Give back exactly the lines of the data below, starting with the line that has "At the r2SCAN+D3(BJ) level, AuC2N3" and going on through the line that has "At the TASK level, BeCd5Te6".

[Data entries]

___

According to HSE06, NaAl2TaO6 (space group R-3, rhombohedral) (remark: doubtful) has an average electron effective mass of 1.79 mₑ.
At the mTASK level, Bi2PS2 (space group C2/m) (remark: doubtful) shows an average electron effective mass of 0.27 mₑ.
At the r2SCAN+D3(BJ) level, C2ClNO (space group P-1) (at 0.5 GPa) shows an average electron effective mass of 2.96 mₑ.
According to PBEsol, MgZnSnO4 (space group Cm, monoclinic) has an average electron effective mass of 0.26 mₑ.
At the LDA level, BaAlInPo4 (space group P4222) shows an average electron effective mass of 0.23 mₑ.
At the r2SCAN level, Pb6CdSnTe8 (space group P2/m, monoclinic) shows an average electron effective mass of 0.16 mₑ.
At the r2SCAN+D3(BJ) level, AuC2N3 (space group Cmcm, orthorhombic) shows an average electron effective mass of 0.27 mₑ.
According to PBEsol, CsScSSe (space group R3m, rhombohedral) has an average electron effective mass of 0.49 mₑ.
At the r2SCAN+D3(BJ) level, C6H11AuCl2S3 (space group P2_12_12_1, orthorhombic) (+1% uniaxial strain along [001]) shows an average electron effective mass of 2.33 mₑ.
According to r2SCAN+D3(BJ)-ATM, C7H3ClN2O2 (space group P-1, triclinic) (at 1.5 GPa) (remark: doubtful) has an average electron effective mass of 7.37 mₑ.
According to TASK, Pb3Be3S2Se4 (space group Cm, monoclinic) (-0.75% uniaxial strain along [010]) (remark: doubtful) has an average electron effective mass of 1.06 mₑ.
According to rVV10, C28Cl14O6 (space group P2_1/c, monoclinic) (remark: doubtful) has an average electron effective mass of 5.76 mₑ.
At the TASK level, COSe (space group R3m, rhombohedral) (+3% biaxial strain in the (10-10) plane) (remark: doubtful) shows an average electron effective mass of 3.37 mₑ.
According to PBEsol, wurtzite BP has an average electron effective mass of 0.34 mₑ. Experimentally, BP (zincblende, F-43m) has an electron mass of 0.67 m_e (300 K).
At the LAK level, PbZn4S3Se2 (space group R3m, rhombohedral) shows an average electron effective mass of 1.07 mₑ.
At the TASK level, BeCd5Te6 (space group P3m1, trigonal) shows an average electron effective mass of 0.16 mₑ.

___

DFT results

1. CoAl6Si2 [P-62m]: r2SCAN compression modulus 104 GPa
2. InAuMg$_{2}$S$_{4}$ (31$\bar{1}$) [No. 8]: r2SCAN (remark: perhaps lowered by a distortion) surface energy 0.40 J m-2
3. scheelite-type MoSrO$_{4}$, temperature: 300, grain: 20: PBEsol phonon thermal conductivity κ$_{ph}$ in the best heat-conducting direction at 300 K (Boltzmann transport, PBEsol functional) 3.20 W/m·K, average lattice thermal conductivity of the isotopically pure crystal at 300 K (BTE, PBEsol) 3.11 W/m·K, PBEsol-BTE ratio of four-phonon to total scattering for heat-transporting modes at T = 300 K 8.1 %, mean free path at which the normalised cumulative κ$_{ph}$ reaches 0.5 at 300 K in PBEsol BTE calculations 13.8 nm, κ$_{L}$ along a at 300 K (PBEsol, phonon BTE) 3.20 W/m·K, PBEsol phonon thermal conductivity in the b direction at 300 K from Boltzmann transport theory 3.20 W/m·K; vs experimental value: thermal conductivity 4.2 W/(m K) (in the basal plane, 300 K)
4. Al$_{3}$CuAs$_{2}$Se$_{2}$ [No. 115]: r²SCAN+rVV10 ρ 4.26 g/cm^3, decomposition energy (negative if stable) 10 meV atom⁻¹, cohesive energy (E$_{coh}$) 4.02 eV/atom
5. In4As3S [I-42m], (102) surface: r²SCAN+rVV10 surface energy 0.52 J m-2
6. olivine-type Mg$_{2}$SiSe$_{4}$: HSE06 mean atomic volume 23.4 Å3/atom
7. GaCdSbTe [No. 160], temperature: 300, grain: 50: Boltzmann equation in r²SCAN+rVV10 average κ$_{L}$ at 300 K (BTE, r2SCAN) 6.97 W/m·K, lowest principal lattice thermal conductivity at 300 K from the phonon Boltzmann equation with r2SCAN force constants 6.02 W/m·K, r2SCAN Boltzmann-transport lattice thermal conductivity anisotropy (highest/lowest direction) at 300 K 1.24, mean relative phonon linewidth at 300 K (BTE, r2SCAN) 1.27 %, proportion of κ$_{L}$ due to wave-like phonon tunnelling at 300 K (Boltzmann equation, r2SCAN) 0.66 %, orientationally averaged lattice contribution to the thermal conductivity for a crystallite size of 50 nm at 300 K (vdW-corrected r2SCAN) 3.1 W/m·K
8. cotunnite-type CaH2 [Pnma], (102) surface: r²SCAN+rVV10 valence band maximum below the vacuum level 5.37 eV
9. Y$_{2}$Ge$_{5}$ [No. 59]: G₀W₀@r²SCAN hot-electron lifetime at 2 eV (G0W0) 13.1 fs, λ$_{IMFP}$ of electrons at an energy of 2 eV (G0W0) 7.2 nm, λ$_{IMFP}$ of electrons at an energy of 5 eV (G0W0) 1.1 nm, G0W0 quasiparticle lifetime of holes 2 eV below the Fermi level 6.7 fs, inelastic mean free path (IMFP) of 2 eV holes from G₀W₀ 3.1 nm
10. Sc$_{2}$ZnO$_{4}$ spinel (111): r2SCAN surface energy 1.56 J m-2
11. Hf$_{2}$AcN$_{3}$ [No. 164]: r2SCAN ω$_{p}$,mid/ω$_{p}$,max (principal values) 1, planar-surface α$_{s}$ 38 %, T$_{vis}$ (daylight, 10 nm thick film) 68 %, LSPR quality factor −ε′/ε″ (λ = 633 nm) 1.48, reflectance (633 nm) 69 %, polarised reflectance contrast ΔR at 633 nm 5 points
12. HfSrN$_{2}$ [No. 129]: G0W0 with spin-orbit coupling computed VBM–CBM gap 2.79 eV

___

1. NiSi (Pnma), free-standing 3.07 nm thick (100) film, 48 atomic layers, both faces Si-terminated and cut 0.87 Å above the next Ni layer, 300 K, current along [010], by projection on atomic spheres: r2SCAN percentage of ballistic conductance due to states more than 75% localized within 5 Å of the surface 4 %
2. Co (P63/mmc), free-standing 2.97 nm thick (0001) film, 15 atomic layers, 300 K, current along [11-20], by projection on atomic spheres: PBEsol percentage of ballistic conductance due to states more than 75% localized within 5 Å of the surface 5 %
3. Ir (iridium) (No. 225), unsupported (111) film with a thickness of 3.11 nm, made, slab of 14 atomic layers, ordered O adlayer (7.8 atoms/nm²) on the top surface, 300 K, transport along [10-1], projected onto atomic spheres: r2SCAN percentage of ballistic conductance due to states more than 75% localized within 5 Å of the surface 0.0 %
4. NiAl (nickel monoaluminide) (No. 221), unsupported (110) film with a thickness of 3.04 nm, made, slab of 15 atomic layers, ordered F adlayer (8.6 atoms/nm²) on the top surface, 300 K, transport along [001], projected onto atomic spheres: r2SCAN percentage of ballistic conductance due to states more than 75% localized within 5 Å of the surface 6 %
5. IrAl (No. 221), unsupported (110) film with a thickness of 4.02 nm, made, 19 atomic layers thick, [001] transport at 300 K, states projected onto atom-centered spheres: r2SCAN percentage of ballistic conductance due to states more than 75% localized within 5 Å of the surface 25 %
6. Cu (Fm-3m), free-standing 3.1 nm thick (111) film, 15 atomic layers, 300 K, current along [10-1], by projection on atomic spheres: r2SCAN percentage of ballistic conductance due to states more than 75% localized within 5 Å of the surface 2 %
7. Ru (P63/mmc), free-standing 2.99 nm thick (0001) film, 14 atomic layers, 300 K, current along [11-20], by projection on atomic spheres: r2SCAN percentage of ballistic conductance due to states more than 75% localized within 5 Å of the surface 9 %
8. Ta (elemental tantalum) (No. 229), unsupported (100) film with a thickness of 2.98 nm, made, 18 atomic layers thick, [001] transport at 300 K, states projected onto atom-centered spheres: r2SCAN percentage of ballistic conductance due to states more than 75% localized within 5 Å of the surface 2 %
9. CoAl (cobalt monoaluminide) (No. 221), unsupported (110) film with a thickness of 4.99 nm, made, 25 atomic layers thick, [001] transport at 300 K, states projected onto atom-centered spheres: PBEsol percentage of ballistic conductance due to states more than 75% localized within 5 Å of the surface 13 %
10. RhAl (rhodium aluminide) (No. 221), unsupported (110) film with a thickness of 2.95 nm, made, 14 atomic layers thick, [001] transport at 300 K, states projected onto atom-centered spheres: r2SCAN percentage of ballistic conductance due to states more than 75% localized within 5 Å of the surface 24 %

___

EXERCISE ANSWER:
At the r2SCAN+D3(BJ) level, AuC2N3 (space group Cmcm, orthorhombic) shows an average electron effective mass of 0.27 mₑ.
According to PBEsol, CsScSSe (space group R3m, rhombohedral) has an average electron effective mass of 0.49 mₑ.
At the r2SCAN+D3(BJ) level, C6H11AuCl2S3 (space group P2_12_12_1, orthorhombic) (+1% uniaxial strain along [001]) shows an average electron effective mass of 2.33 mₑ.
According to r2SCAN+D3(BJ)-ATM, C7H3ClN2O2 (space group P-1, triclinic) (at 1.5 GPa) (remark: doubtful) has an average electron effective mass of 7.37 mₑ.
According to TASK, Pb3Be3S2Se4 (space group Cm, monoclinic) (-0.75% uniaxial strain along [010]) (remark: doubtful) has an average electron effective mass of 1.06 mₑ.
According to rVV10, C28Cl14O6 (space group P2_1/c, monoclinic) (remark: doubtful) has an average electron effective mass of 5.76 mₑ.
At the TASK level, COSe (space group R3m, rhombohedral) (+3% biaxial strain in the (10-10) plane) (remark: doubtful) shows an average electron effective mass of 3.37 mₑ.
According to PBEsol, wurtzite BP has an average electron effective mass of 0.34 mₑ. Experimentally, BP (zincblende, F-43m) has an electron mass of 0.67 m_e (300 K).
At the LAK level, PbZn4S3Se2 (space group R3m, rhombohedral) shows an average electron effective mass of 1.07 mₑ.
At the TASK level, BeCd5Te6 (space group P3m1, trigonal) shows an average electron effective mass of 0.16 mₑ.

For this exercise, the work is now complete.